Terrified of “Returns” - Help me!

It’s not a fallacy, so you cannot prove it to be.

Then why was the project not viable at 15% WACC and 20% IRR?

It _ is _ viable at 15% WACC and 20% IRR.

When you get the cash flows from the project, you pay down the principal on the loan.

If you choose not to pay down the principal on the loan, then you have to modify your definition of the “project”, because you’re assuming that the cash flow is still invested.

Yes but at 15% WACC my total principle with interest turned out to be $152 and my project’s cash flows turned out to be $150 at 20% IRR. So I did not make enough to pay back the loan.

I’m just trying to piece the puzzle in a logical manner

What did you do with the cash flow of $40?

I followed the steps you stated in your original post.

The money extracted was put in my pocket and the remaining amount was compounded, so the simulation was as you stated:

Year 0: Deposit $100 I borrowed at 15%

Year 1: $100 became $120, and then I extracted $40. Therefore there’s a remaining $80 in the bank that will be compounded at 20%, and the $40 in my pocket will not be compounded.

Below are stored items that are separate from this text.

Values estimated by a neural network for known or invented materials (not calculations)

[ML-r2SCAN with HSE06's shift] a-Si0.54Sr0.46O0.8N0.49 (remark: a learned potential made the glass; this method failed a lab check): estimated E_g (Tauc) = 4.40 eV
[ML-RPBE] rubidium vanadium chromium oxide Rb2V4CrO12 (#12), (31-1) surface: RPBE-calculated hydrogen adsorption energy ΔE_H* = -0.46 eV
[ML-DD-RSH-CAM] Gd2MgO4 (Fd-3m), Zr on Gd's site (remark: further charges may be stable): E(0/+) - E_VBM = 5.93 eV
[ML-r²SCAN] Mn (#229), iron dissolved at low concentration: dissolution energy from the elemental solute = -0.02 eV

ML-HSE06 predicts that MoAcN₃ [P4mm] has a predicted Eg of 0.4 eV.

ML-HSE06 predicts that Ca3YBi2P3S3 [R3m] has a predicted Eg of 1.0 eV.

ML-HSE06 predicts that Ta₂MnS₆ [C2/m] has a predicted Eg of 0.0 eV.

ML-HSE06 gives HgLi₃NaRbFr₂F₁₀ [P1̄] a predicted Eg of 1.6 eV.

ML-HSE06 predicts that PaPdI₆ [C2/m] has a predicted Eg of 1.4 eV.

ML-HSE06 predicts that NiMg₂SbO₆ [P2₁/m] has a predicted Eg of 1.3 eV.

ML-HSE06 predicts that Si₃Ge₃PtN₂ [P4̄] has a predicted Eg of 0.0 eV.

an ML model of an optimally tuned hybrid with spin-orbit coupling predicts that wurtzite-derived Mg₂PN₃ has a predicted Eg of 6.0 eV.

an ML model of an optimally tuned hybrid with spin-orbit coupling predicts that HgWO₄ (mercury tungstate) [C2/c] has a predicted Eg of 4.2 eV.

an ML model of an optimally tuned hybrid with spin-orbit coupling gives Be7SiN6 [P-3m1] a predicted Eg of 5.5 eV.

ML-HSE06 predicts that Nb₅Rb₃O₁₄ [P31m] has a predicted Eg of 4.0 eV.

ML-HSE06 gives SrV2O2F8 [P622] a predicted Eg of 5.6 eV.

ML-HSE06+D3 predicts that N₃Te₃Cl₃ [P2₁/m] has a predicted Eg of 2.3 eV.

ML-HSE06 gives CdBaSe₂ [Cmcm] a predicted Eg of 2.2 eV.

ML-HSE06 gives Sr6Nb4O15 [Pbcn] a predicted Eg of 0.6 eV.

ML-HSE06 gives LaYGeS [R3m] a predicted Eg of 0.0 eV.

ML-HSE06 predicts that Hf₅Cs₄O₁₂ [P3̄m1] has a predicted Eg of 5.1 eV.

ML-G0W0 with spin-orbit coupling gives InNb₅Sr₆Ba₄O₂₄ [Cm] a predicted Eg of 4.7 eV.

ML-HSE06 gives Ag3Bi3PoS8 [R-3m] a predicted Eg of 1.1 eV.

ML-HSE06 predicts that SrCaSiO₄ (calcium strontium orthosilicate) [P2₁/c] has a predicted Eg of 6.4 eV.

ML-HSE06 predicts that Cs3AsSn3 [P21/c] has a predicted Eg of 1.4 eV.

ML-HSE06 gives V₃Sc₃Y [Cmcm] a predicted Eg of 0.0 eV.

ML-HSEsol predicts that NaSrAlN2 [P2/m] has a predicted Eg of 2.7 eV.

ML-HSE06 predicts that TaTlS4 [Pm] has a predicted Eg of 0.8 eV.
rhombohedral Ba6SrZr(BO3)6 (space group R-3), F_Sr center; ML-r2SCAN with HSE06 band edges (remark: further charges may be stable); ε(+/0) − E_v: 0.83 eV
tetragonal Ca3Ag4In (space group P4/mmm); ML-r2SCAN; estimated bandgap: 0.00 eV
Sr4CaLuCuSe2S5 (space group P-1); ML-r2SCAN (remark: without LO-TO splitting); highest Γ-point phonon frequency: 282 cm-1
rhombohedral La2CdGeB6F30 (space group R-3), P_i center, at the chemical potential limit most favorable to the defect; ML-r2SCAN with HSE06 band edges (remark: further charges may be stable); energy of defect formation with the Fermi level at the gap centre: 3.63 eV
Compound  Space group  Functional  Remark  Result
junction between PbTiO3 and Ca0.5Ba0.5ZrO3 grown on BiSc0.25In0.75O3(001)  -  an ML model of a dielectric-dependent hybrid+SOC  this method failed a lab check  valence band offset of PbTiO3 with respect to Ba0.5Ca0.5ZrO3 1.47 eV
Pt (111)/paratellurite-structured TeO2 (101) interface  -  ML-r2SCAN+rVV10 with HSE06 band edges  -  n-type Schottky barrier height 2.10 eV
amorphous Si0.38B0.38Al0.24O1.69  -  ML-r2SCAN+rVV10  a learned potential made the glass  ΔEf -2.84 eV/atom
BaLaF5  No. 164  ML-r2SCAN+U  -  predicted band gap 6.86 eV
Pd3Ag2Ga  No. 11  ML-DFT-r2SCAN  -  ωp 5.50 eV
SnZnSbF  No. 129  ML-DFT-r2SCAN  without LO-TO splitting  ω_max(Γ) 241 cm^-1
amorphous Si67Al22Ca11 oxynitride with 24% N  -  ML-r2SCAN+rVV10  a learned potential made the glass  ΔEf -2.56 eV/atom
Li4C3NO2  No. 1  ML-r2SCAN+rVV10  -  conduction-band effective mass 1.80 m₀
Mg14NiZn  No. 187  ML-DFT-r2SCAN  -  predicted band gap 0.00 eV
SmSb3Se6  No. 11  ML-r2SCAN+rVV10  -  modulus of elasticity in shear 14.8 GPa
Co2NiAl2  No. 107  ML-DFT-r2SCAN  -  mean linear CTE at room temperature 10.6 10⁻⁶/K
BaSbO2Br  Cmcm  ML-r2SCAN+rVV10, without spin-orbit coupling, over all directions  -  conduction-band effective mass 0.76 m₀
ML estimates for materials that may not exist.

With ML-r²SCAN, we obtain for Sc2Fe3Ga2 (space group C2/m) an ω_p,min of 1.8 eV.

With ML-r2SCAN and HSE06, we obtain for Li3MgGe2Te2S4 (space group P1) a maximum e_31,f of a clamped film of 0.24 C/m².

With ML-r2SCAN + spin-orbit coupling, we obtain for Sr2H3Br (space group P-3m1) a r2SCAN-calculated gap including spin-orbit effects of 2.6 eV.

Calculations on Be3Sn2Os3N10 (space group Pmc21) with ML-r²SCAN yield a Fröhlich coupling constant α for holes of 0.8.

Calculations on Al10Sn2Ge3Te2Se3 (space group P-4m2) (calculated at 300 K) with ML-r²SCAN yield a phononic thermal diffusivity of 11 mm²/s.

Calculations on Sr2CaMn2F12 (space group P-1) with ML-r2SCAN+U yield a net magnetization of 0.36 T.

Calculations on Hf6Zr12Sc3Ta3C16 (space group Cm) with ML-r²SCAN yield a Pugh ratio (K/G) of 1.5.

With ML-r2SCAN+rVV10, we obtain for BaMg4Sn2P2S24 (space group Cc) an average elastic wave velocity v_m of 2.6 km/s.

With ML-r²SCAN, we obtain for Y2IrAuC (space group P4/mmm) a stiffness coefficient c44 of 43 GPa.

With ML-r²SCAN, we obtain for YRhSbO6 (space group P3m1) an average elastic wave velocity v_m of 3.8 km/s.

With ML-r2SCAN + spin-orbit coupling, we obtain for Zn3Si2O7 (space group P21) a k-linear spin-splitting coefficient of the valence band of 0.053 eV Å.

Calculations on KYCrH6 (space group C2) with ML-r2SCAN+U+rVV10 shifted to the HSE06 gap yield a zero-frequency electronic birefringence Δn(0) of 0.3.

Predictions of a model fitted to DFT for real and hypothetical materials (not simulated directly).

With ML-r2SCAN+rVV10, we obtain for a Hf(10-11) [P6_3/mmc]/BN(110) [F-43m] junction (remark: this method failed a lab check) an ideal work of separation of 3.17 J/m². With ML-r2SCAN+U+rVV10, we obtain for CsTl2Fe4BiCl19 (P2/c) (at 300 kelvin) a κ_lat without phonon-isotope scattering of 0.35 W m⁻¹ K⁻¹. Calculations on a dilute Co solute in Au (Fm-3m) with ML-DFT (r2SCAN) yield a dissolution energy from the elemental solute of 0.64 eV. With ML-DFT (r2SCAN), we obtain for Nb3RuB7 (Cmcm) a shear modulus μ of 199 GPa. Calculations on a Zr_Dy center in KDyS2 (R-3m) with ML-DD-RSH-CAM (remark: further charges may be stable; 4f levels left out) yield a (+1/0) level relative to the valence band maximum of 3.14 eV. Calculations on the MgW6Se8(10-11) surface (R-3) with ML-DFT (r2SCAN) yield an E_ads(H) from r2SCAN of 0.15 eV. Calculations on the Ga2HfO5(2 1 1) surface (P-43m) with ML-DFT (r2SCAN) yield an E_vac − E_VBM of 7.02 eV. With ML-DFT (r2SCAN), we obtain for an isolated V impurity in fcc aluminum a dissolution energy from the elemental solute of -0.74 eV. Calculations on PdBi2 on GaN(10-10) with ML-DFT (r2SCAN) yield an energy per unit interface area of 1.67 J/m². With ML-r2SCAN+rVV10, we obtain for bilayer CrSiTe3 (remark: this method failed a lab check) a W_sep of 0.274 J/m². With ML-r2SCAN+rVV10 with HSE06 band edges, we obtain for the Hf(10-11) [P6_3/mmc]/K2PtCl6(111) [Fm-3m] contact (remark: this method failed a lab check) an electron injection barrier of 0.34 eV. Calculations on the Ca2PbCl6(10-11) surface (P-31m) with ML-r2SCAN+rVV10 yield an E_vac − E_VBM of 7.37 eV. With ML-DFT (r2SCAN), we obtain for La2Y6Co (F-43m) an estimated electronic band gap of 0.00 eV. Calculations on Ca2MnTi2Si3O13 (P2_1/m) with ML-r2SCAN+U yield an electron effective mass m* of 11.8 m₀. Calculations on the Ba–Mg antisite pair in Ba4MgO5 (I4) (charge: 0) with ML-DFT (r2SCAN) yield a close anti-site pair energy of 1.16 eV. With ML-r2SCAN+rVV10, we obtain for C12H15NO4 (P-1) an electron effective mass m* of 7.2 m₀. Calculations on a PdCoO2(0001) [R-3m]/RuGe(110) [P2_13] junction with ML-r2SCAN+rVV10 (remark: this method failed a lab check) yield an ideal work of separation of 4.64 J/m². Calculations on the ZnAl5Si(10-14) surface (R3m) with ML-BEEF-vdW, on RPBE's structures yield a BEEF-vdW hydrogen adsorption energy E_ads of 0.04 eV. With ML-DFT (r2SCAN), we obtain for the HfTi2B6(01-18) surface (R-3m) a surface energy σ of 3.36 J/m². With ML-DFT (r2SCAN), we obtain for the (100) surface of LaAuAl (Pnma) a surface energy σ of 1.13 J/m². With ML-r2SCAN and r2SCAN+rVV10, we obtain for Ca3GaN3 (Cmce) a static dielectric constant κ of 16.2. Calculations on MgAs2Se2S2 (P6_3mc) with ML-hybrid DFT (HSE06) yield an estimated electronic band gap of 1.21 eV. With ML-DFT (r2SCAN), we obtain for Cs3Er3ZnHg2Te9 (Cmcm) a lattice contribution to the thermal conductivity at 300 K (directional average, single isotope per element, r2SCAN + BTE) of 0.51 W m⁻¹ K⁻¹. With ML-r2SCAN+rVV10, we obtain for P63/mmc InSe(0001) on Fd-3m LaRu2(111) (remark: this method failed a lab check) an ideal work of separation of 1.52 J/m².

| formula | theory | remark | result |
|---|---|---|---|
| orthorhombic ZrPtGe(100) covered by cubic HfC(100) | ML-r2SCAN+rVV10 | this method failed a lab check | work of separation 2.88 J/m² |
| junction between InxAl1−xP (x = 0.5) and In0.5Al0.5As0.75P0.25, strained to In0.6875Al0.3125P (001) | ML-HSE06 + SOC | this method failed a lab check | electron barrier from the first layer into the second 0.07 eV |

La12In21SbPd7Pt2 (Amm2) by ML-r2SCAN meta-GGA → lowest plasmon 12.1 eV
YPd₄Sn (#65) by ML-r2SCAN meta-GGA → lowest plasmon 11.2 eV
Mg₆ZnAu₅ (#65) by ML-r2SCAN meta-GGA → lowest plasmon 9.4 eV
Y₅AlZn₅Pd₄ (#146) by ML-r2SCAN meta-GGA → lowest plasmon 12.8 eV
Mg₃Ti₂ (#65) by ML-r2SCAN meta-GGA → lowest plasmon 12.6 eV
BaAu₂PtGa (#119) by ML-r2SCAN meta-GGA → lowest plasmon 10.4 eV
Sc₁₂Ir₅In (#71) by ML-r2SCAN meta-GGA → lowest plasmon 13.1 eV
Ag2Ni3Pd3 (Pmmm) by ML-r2SCAN meta-GGA → lowest plasmon 8.9 eV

Q: What does ML-r2SCAN+rVV10 give for MnGeO4 (space group Pbcn) (remark: without LO-TO splitting)?
A: The highest phonon wavenumber at q = 0 (without LO–TO splitting) is 823 cm^-1.

Task: estimate the ML-r²SCAN result for crystalline Ti3Pt/a-ZrO2, with 7 O/nm² at the interface (remark: a learned potential made the glass).
Answer: unrelaxed work of separation 4.05 J/m2

Q: What does ML-r²SCAN give for the (211) facet of LaVTi4 (space group Pbam)?
A: The specific surface energy is 1.47 J/m2.

Task: estimate the ML-r²SCAN result for InTiO4 (space group I41/a).
Answer: valence-band hole effective mass 3.3 m_e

Year 2: $80 became $96 and from the $96 I extracted $30. Therefore there’s $66 in the bank that will be compounded at 20%, and there’s $30 in my pocket that won’t be compounded.

Year 3: The $66 became $80 and then I cashed out the $80 and closed the account.

Are you implying that the money I put in my pocket should have been reinvested at the IRR? So the $40 should have been compounded 2 more years at 20%?

40(1+20%)(1+20%) => 57.6

30(1+20%) => 36

80 (no compounding) => 80

57.6 + 36 + 80 => 173.6

now this makes sense, thank you Magician!

IRR assumes returns are reinvested at the IRR. So it doesn’t work if you pocket it early. So to get the expected result you either need to reinvest at irr and then check, or if you don’t have other possible projects with such return, you need to repay principal and then check (even though that would be equivalent to investing @10%).

Thank you as well Nenorr for the further elaboration (:

You’re quite welcome.

You can reinvest it at the IRR (which is usually unrealistic), or you can pay down the principal on your loan.

Sticking it under the mattress (or in your pocket) makes no sense.